Oh, I got that. The second paragraph was a general comment on the difficulty. I wouldn't like anyone getting discouraged. I actually remember your first T2 post, and I completely agree - the third act is palpably more difficult than the first two, and on my first playthrough, I died there twice as many times as in the first two. But the second time, I played much more "actively", extensively using keyboard shortcuts and keeping my distance with my squishy Embermage instead of spamming damage and hoping everything dies before he does, and my death count was a lot smaller. Not that it was as small as it could have been, because T2 doesn't really punish you for dying.
As for the game letting you know what you need to do, I do agree it doesn't, but I can't really remember other such games really doing it - I'm sort of interested to know what you have in mind. The reason T2 doesn't is something that was implicit in the first paragraph - the metagame changed as time went by. But I think that also holds for, say, Diablo 2 - a very long-running ARPG which basically annoyed thousands with each new patch, making your current build completely useless for high-level gameplay. I'm not much into them, so that's the only example I can think of, but I'd expect that to be standard practice for any game that achieves similar longevity - how else will it remain challenging to the hardcore crowd playing it?

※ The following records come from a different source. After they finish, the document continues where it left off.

Simulation summary

formula & symmetry & system & theory & result \\
\hline
TcPaGe & P4/nmm & - & r2SCAN & root-mean-square Fermi speed ⟨v_F²⟩^(1/2) 2.64 10⁵ m/s \\
Ge2As2S7 & P-1 & - & HSE06 & calculated E$_{gap}$ 3.0 eV \\
Ni$_4$ZrScB$_4$C$_2$ & P4mm & spin-orbit: if heavy & isotropic Eliashberg theory in r2SCAN & superconducting critical temperature T$_c$ from the isotropic Eliashberg equations 6.3 K \\
Tc$_5$Si$_3$ & I4/mcm & - & PBEsol & modulus of rigidity 107 GPa; E 286 GPa \\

As for what I've gathered from the forums that applies to every build regardless of character: 1) use a shield, it's the best sort of protection, armor is useless later on 2) 1-h weapons are better than 2-h weapons, not only because of shields, but also due to how the game calculates damage 3) fill sockets with damage reduction and life bonuses, though the best of these you'll find much, much later on 4) use the stats enchanter for everything, which is also something that comes into play much later on.